British Labour in Scotland (BLiS) would have been paralysed with indecision and riven by internal squabbling. One faction would want to throw taxpayers’ money at the problem. Another faction would quietly relish the closures and ensuing devastation of communities as a useful example of capitalist failure. They’d have held lots of meetings and marches and rallies at which career politicians would jostle for media attention. Once the media lost interest, so would BLiS. The yards would have closed. livelihoods would have been lost. BBC Scotland would find a way to blame the SNP.

So, what is it that allows the SNP to succeed in these situations where the British parties have a record of inaction or failure? I would suggest that it largely comes down to a question of attitude. Where Tories would look at the BiFab situation and see it in terms of economics and BLiS would see it only as a political difficulty (or opportunity), the SNP tends to see a problem affecting people that needs a practical solution.

Where Tories ask how the situation can be rationalised and BLiS ask how the situation can be exploited, the SNP ask only how it can be sorted.

In an article for the January issue of iScot Magazine I wrote,

“What is significant is that the SNP administration seems to have been intent on finding the measures which might be effective regardless of dogma or popularity. No ‘focus groups’. Just expert panels. And no ‘Big Fix!” hype. No suggestion of simple solutions. No suggestions of solutions at all. Just the idea of progressive change – over time-scales that pay scant regard to the kind of electoral imperatives that drive other parties.”

I get annoyed at people who make facile generalisations about politicians and political parties being ‘all the same’. Clearly, they aren’t. Quite evidently, there is something different about the way successive SNP administrations go about the job of running Scotland’s affairs. Something that allows them to achieve things that British parties couldn’t.

In that iScot Magazine article I put this difference down to Scotland’s electoral system and the way it has facilitated the emergence of a distinctive political culture. I argue that the SNP is different because it was better placed to adapt to, and take advantage of, the new political climate in a way that the ‘old’ parties aren’t.

“The SNP has enjoyed electoral success – winning every election for ten years – because, as a party new to government, it is open to a new political culture in a way that the British parties cannot be – due to historical factors and the intrinsic nature of the British political system within which they are embedded.”

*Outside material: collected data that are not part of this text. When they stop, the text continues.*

Relaxed structures: HgZn2SeTe2

A uniaxial stress strained HgZn2SeTe2 along [010]. Positive strain is tensile. Indices refer to the conventional cell of the ordered crystal (Imm2). On the tetragonal axes of the simpler crystal in which Se and Te aren't told apart, [010] is of the type <100>. The atoms and the rest of the lattice relaxed, so that the only stress is the imposed one.

HgZn2SeTe2 (Imm2), relaxed in HSE06 (our DFT code):
{"group": "Imm2", "cell": {"a": 4.33, "b": 4.354, "c": 18.475}, "sites": [["Hg", "2a", 0, 0, 0.4924], ["Se", "2b", 0, 0.5, 0.4071], ["Te", "2b", 0, 0.5, 0.0887], ["Te", "2b", 0, 0.5, 0.7542], ["Zn", "2a", 0, 0, 0.1708], ["Zn", "2a", 0, 0, 0.8368]]}

HgZn2SeTe2 (Imm2), relaxed in r2SCAN (our DFT code):
{"group": "Imm2", "cell": {"a": 4.312, "b": 4.342, "c": 18.426}, "sites": [["Hg", "2b", 0, 0.5, 0.4922], ["Se", "2a", 0, 0, 0.406], ["Te", "2a", 0, 0, 0.0898], ["Te", "2a", 0, 0, 0.7544], ["Zn", "2b", 0, 0.5, 0.1713], ["Zn", "2b", 0, 0.5, 0.8364]]}

HgZn2SeTe2 (Imm2), relaxed in BEEF-vdW (VASP):
{"group": "Imm2", "cell": {"a": 4.399, "b": 4.432, "c": 18.845}, "sites": [["Hg", "2b", 0, 0.5, 0.4925], ["Se", "2a", 0, 0, 0.4055], ["Te", "2a", 0, 0, 0.0904], ["Te", "2a", 0, 0, 0.7543], ["Zn", "2b", 0, 0.5, 0.1715], ["Zn", "2b", 0, 0.5, 0.8358]]}

HgZn2SeTe2 (Imm2), relaxed in HISS (our DFT code):
{"group": "Imm2", "cell": {"a": 4.302, "b": 4.325, "c": 18.351}, "sites": [["Hg", "2a", 0, 0, 0.4924], ["Se", "2b", 0, 0.5, 0.4073], ["Te", "2b", 0, 0.5, 0.0885], ["Te", "2b", 0, 0.5, 0.7542], ["Zn", "2a", 0, 0, 0.1708], ["Zn", "2a", 0, 0, 0.8369]]}

HgZn2SeTe2 (Imm2), -0.5% uniaxial strain along [010], relaxed in HSE06 (our DFT code):
{"group": "Imm2", "cell": {"a": 4.33, "b": 4.333, "c": 18.529}, "sites": [["Hg", "2b", 0, 0.5, 0.4926], ["Se", "2a", 0, 0, 0.407], ["Te", "2a", 0, 0, 0.0885], ["Te", "2a", 0, 0, 0.754], ["Zn", "2b", 0, 0.5, 0.1709], ["Zn", "2b", 0, 0.5, 0.8369]]}

HgZn2SeTe2 (Imm2), -0.5% uniaxial strain along [010], relaxed in PBEsol (our DFT code):
{"group": "Imm2", "cell": {"a": 4.282, "b": 4.288, "c": 18.314}, "sites": [["Hg", "2b", 0, 0.5, 0.4924], ["Se", "2a", 0, 0, 0.4061], ["Te", "2a", 0, 0, 0.0895], ["Te", "2a", 0, 0, 0.7542], ["Zn", "2b", 0, 0.5, 0.1713], ["Zn", "2b", 0, 0.5, 0.8366]]}

HgZn2SeTe2 (Imm2), -0.5% uniaxial strain along [010], relaxed in r2SCAN (our DFT code):
{"group": "Imm2", "cell": {"a": 4.311, "b": 4.32, "c": 18.483}, "sites": [["Hg", "2a", 0, 0, 0.4924], ["Se", "2b", 0, 0.5, 0.4059], ["Te", "2b", 0, 0.5, 0.0896], ["Te", "2b", 0, 0.5, 0.7542], ["Zn", "2a", 0, 0, 0.1714], ["Zn", "2a", 0, 0, 0.8365]]}

HgZn2SeTe2 (Imm2), -0.5% uniaxial strain along [010], relaxed in BEEF-vdW (VASP):
{"group": "Imm2", "cell": {"a": 4.399, "b": 4.41, "c": 18.9}, "sites": [["Hg", "2b", 0, 0.5, 0.4927], ["Se", "2a", 0, 0, 0.4054], ["Te", "2a", 0, 0, 0.0902], ["Te", "2a", 0, 0, 0.7541], ["Zn", "2b", 0, 0.5, 0.1717], ["Zn", "2b", 0, 0.5, 0.8359]]}

HgZn2SeTe2 (Imm2), -0.5% uniaxial strain along [010], relaxed in HISS (our DFT code):
{"group": "Imm2", "cell": {"a": 4.303, "b": 4.304, "c": 18.404}, "sites": [["Hg", "2b", 0, 0.5, 0.4926], ["Se", "2a", 0, 0, 0.4071], ["Te", "2a", 0, 0, 0.0884], ["Te", "2a", 0, 0, 0.754], ["Zn", "2b", 0, 0.5, 0.1709], ["Zn", "2b", 0, 0.5, 0.837]]}

HgZn2SeTe2 (Imm2), +0.5% uniaxial strain along [010], relaxed in HSE06 (our DFT code):
{"group": "Imm2", "cell": {"a": 4.33, "b": 4.376, "c": 18.42}, "sites": [["Hg", "2a", 0, 0, 0.4922], ["Se", "2b", 0, 0.5, 0.4073], ["Te", "2b", 0, 0.5, 0.0888], ["Te", "2b", 0, 0.5, 0.7544], ["Zn", "2a", 0, 0, 0.1707], ["Zn", "2a", 0, 0, 0.8367]]}

HgZn2SeTe2 (Imm2), +0.5% uniaxial strain along [010], relaxed in PBEsol (our DFT code):
{"group": "Imm2", "cell": {"a": 4.282, "b": 4.331, "c": 18.2}, "sites": [["Hg", "2b", 0, 0.5, 0.4919], ["Se", "2a", 0, 0, 0.4064], ["Te", "2a", 0, 0, 0.0898], ["Te", "2a", 0, 0, 0.7545], ["Zn", "2b", 0, 0.5, 0.171], ["Zn", "2b", 0, 0.5, 0.8363]]}

HgZn2SeTe2 (Imm2), +0.5% uniaxial strain along [010], relaxed in r2SCAN (our DFT code):
{"group": "Imm2", "cell": {"a": 4.312, "b": 4.363, "c": 18.369}, "sites": [["Hg", "2b", 0, 0.5, 0.492], ["Se", "2a", 0, 0, 0.4061], ["Te", "2a", 0, 0, 0.0899], ["Te", "2a", 0, 0, 0.7546], ["Zn", "2b", 0, 0.5, 0.1712], ["Zn", "2b", 0, 0.5, 0.8363]]}

HgZn2SeTe2 (Imm2), +0.5% uniaxial strain along [010], relaxed in BEEF-vdW (VASP):
{"group": "Imm2", "cell": {"a": 4.399, "b": 4.454, "c": 18.789}, "sites": [["Hg", "2a", 0, 0, 0.4923], ["Se", "2b", 0, 0.5, 0.4056], ["Te", "2b", 0, 0.5, 0.0905], ["Te", "2b", 0, 0.5, 0.7544], ["Zn", "2a", 0, 0, 0.1714], ["Zn", "2a", 0, 0, 0.8357]]}

HgZn2SeTe2 (Imm2), +0.5% uniaxial strain along [010], relaxed in HISS (our DFT code):
{"group": "Imm2", "cell": {"a": 4.302, "b": 4.347, "c": 18.296}, "sites": [["Hg", "2a", 0, 0, 0.4922], ["Se", "2b", 0, 0.5, 0.4074], ["Te", "2b", 0, 0.5, 0.0886], ["Te", "2b", 0, 0.5, 0.7544], ["Zn", "2a", 0, 0, 0.1707], ["Zn", "2a", 0, 0, 0.8368]]}

HgZn2SeTe2 (Imm2), +1% uniaxial strain along [010], relaxed in HSE06 (our DFT code):
{"group": "Imm2", "cell": {"a": 4.33, "b": 4.398, "c": 18.365}, "sites": [["Hg", "2b", 0, 0.5, 0.492], ["Se", "2a", 0, 0, 0.4074], ["Te", "2a", 0, 0, 0.089], ["Te", "2a", 0, 0, 0.7545], ["Zn", "2b", 0, 0.5, 0.1706], ["Zn", "2b", 0, 0.5, 0.8366]]}

HgZn2SeTe2 (Imm2), +1% uniaxial strain along [010], relaxed in PBEsol (our DFT code):
{"group": "Imm2", "cell": {"a": 4.282, "b": 4.353, "c": 18.142}, "sites": [["Hg", "2a", 0, 0, 0.4917], ["Se", "2b", 0, 0.5, 0.4065], ["Te", "2b", 0, 0.5, 0.0899], ["Te", "2b", 0, 0.5, 0.7547], ["Zn", "2a", 0, 0, 0.1709], ["Zn", "2a", 0, 0, 0.8362]]}

HgZn2SeTe2 (Imm2), +1% uniaxial strain along [010], relaxed in r2SCAN (our DFT code):
{"group": "Imm2", "cell": {"a": 4.312, "b": 4.385, "c": 18.312}, "sites": [["Hg", "2a", 0, 0, 0.4917], ["Se", "2b", 0, 0.5, 0.4062], ["Te", "2b", 0, 0.5, 0.09], ["Te", "2b", 0, 0.5, 0.7548], ["Zn", "2a", 0, 0, 0.171], ["Zn", "2a", 0, 0, 0.8362]]}

HgZn2SeTe2 (Imm2), +1% uniaxial strain along [010], relaxed in BEEF-vdW (VASP):
{"group": "Imm2", "cell": {"a": 4.399, "b": 4.476, "c": 18.734}, "sites": [["Hg", "2a", 0, 0, 0.4921], ["Se", "2b", 0, 0.5, 0.4057], ["Te", "2b", 0, 0.5, 0.0906], ["Te", "2b", 0, 0.5, 0.7546], ["Zn", "2a", 0, 0, 0.1713], ["Zn", "2a", 0, 0, 0.8356]]}

HgZn2SeTe2 (Imm2), +1% uniaxial strain along [010], relaxed in HISS (our DFT code):
{"group": "Imm2", "cell": {"a": 4.302, "b": 4.368, "c": 18.242}, "sites": [["Hg", "2b", 0, 0.5, 0.4919], ["Se", "2a", 0, 0, 0.4075], ["Te", "2a", 0, 0, 0.0888], ["Te", "2a", 0, 0, 0.7546], ["Zn", "2b", 0, 0.5, 0.1705], ["Zn", "2b", 0, 0.5, 0.8367]]}

HgZn2SeTe2 (Imm2), +1% uniaxial strain along [010], other dimensions held, relaxed in HSE06 (our DFT code):
{"group": "Imm2", "cell": {"a": 4.33, "b": 4.398, "c": 18.474}, "sites": [["Hg", "2a", 0, 0, 0.4921], ["Se", "2b", 0, 0.5, 0.4074], ["Te", "2b", 0, 0.5, 0.0889], ["Te", "2b", 0, 0.5, 0.7545], ["Zn", "2a", 0, 0, 0.1706], ["Zn", "2a", 0, 0, 0.8365]]}

HgZn2SeTe2 (Imm2), +1% uniaxial strain along [010], other dimensions held, relaxed in PBEsol (our DFT code):
{"group": "Imm2", "cell": {"a": 4.282, "b": 4.353, "c": 18.257}, "sites": [["Hg", "2b", 0, 0.5, 0.4918], ["Se", "2a", 0, 0, 0.4066], ["Te", "2a", 0, 0, 0.0899], ["Te", "2a", 0, 0, 0.7547], ["Zn", "2b", 0, 0.5, 0.1709], ["Zn", "2b", 0, 0.5, 0.8362]]}

HgZn2SeTe2 (Imm2), +1% uniaxial strain along [010], other dimensions held, relaxed in r2SCAN (our DFT code):
{"group": "Imm2", "cell": {"a": 4.311, "b": 4.385, "c": 18.427}, "sites": [["Hg", "2a", 0, 0, 0.4918], ["Se", "2b", 0, 0.5, 0.4063], ["Te", "2b", 0, 0.5, 0.09], ["Te", "2b", 0, 0.5, 0.7547], ["Zn", "2a", 0, 0, 0.171], ["Zn", "2a", 0, 0, 0.8361]]}

HgZn2SeTe2 (Imm2), +1% uniaxial strain along [010], other dimensions held, relaxed in BEEF-vdW (VASP):
{"group": "Imm2", "cell": {"a": 4.399, "b": 4.476, "c": 18.845}, "sites": [["Hg", "2b", 0, 0.5, 0.4921], ["Se", "2a", 0, 0, 0.4058], ["Te", "2a", 0, 0, 0.0906], ["Te", "2a", 0, 0, 0.7545], ["Zn", "2b", 0, 0.5, 0.1713], ["Zn", "2b", 0, 0.5, 0.8356]]}

HgZn2SeTe2 (Imm2), +1% uniaxial strain along [010], other dimensions held, relaxed in HISS (our DFT code):
{"group": "Imm2", "cell": {"a": 4.303, "b": 4.368, "c": 18.349}, "sites": [["Hg", "2a", 0, 0, 0.492], ["Se", "2b", 0, 0.5, 0.4076], ["Te", "2b", 0, 0.5, 0.0887], ["Te", "2b", 0, 0.5, 0.7545], ["Zn", "2a", 0, 0, 0.1705], ["Zn", "2a", 0, 0, 0.8366]]}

The SNP is attuned to Scotland’s political culture in a way the the British parties are not. The party is embedded in that political culture in a way the British parties can’t be. We see the evidence of this, not only in major achievements such as saving BiFab, but also in relatively small things that nonetheless represent a more progressive politics than we’d previously been accustomed to. Baby boxes are one example. And the changes to the tax system which, while small in terms of their impact on people’s pockets, are highly significant in that they are a break with the old ways.

Not that Scotland’s politics has totally rid itself of the old ways. Difference is relative. As much as we see the difference between the SNP and the British parties in the actions of the former, that difference is also evident in the way the latter behave.

Look at the reactions from the British parties to the news announcement of the deal to rescue BiFab that was so skillfully brokered by the SNP administration. Neither Willie Rennie nor Jackie Baillie so much as acknowledge the efforts of the Scottish Government.

But that kind of bitter, partisan pettiness is the old politics. Now is a time to celebrate Scotland’s new politics. Just don’t expect that any of the British politicians squatting in Scotland’s Parliament will join in the celebration.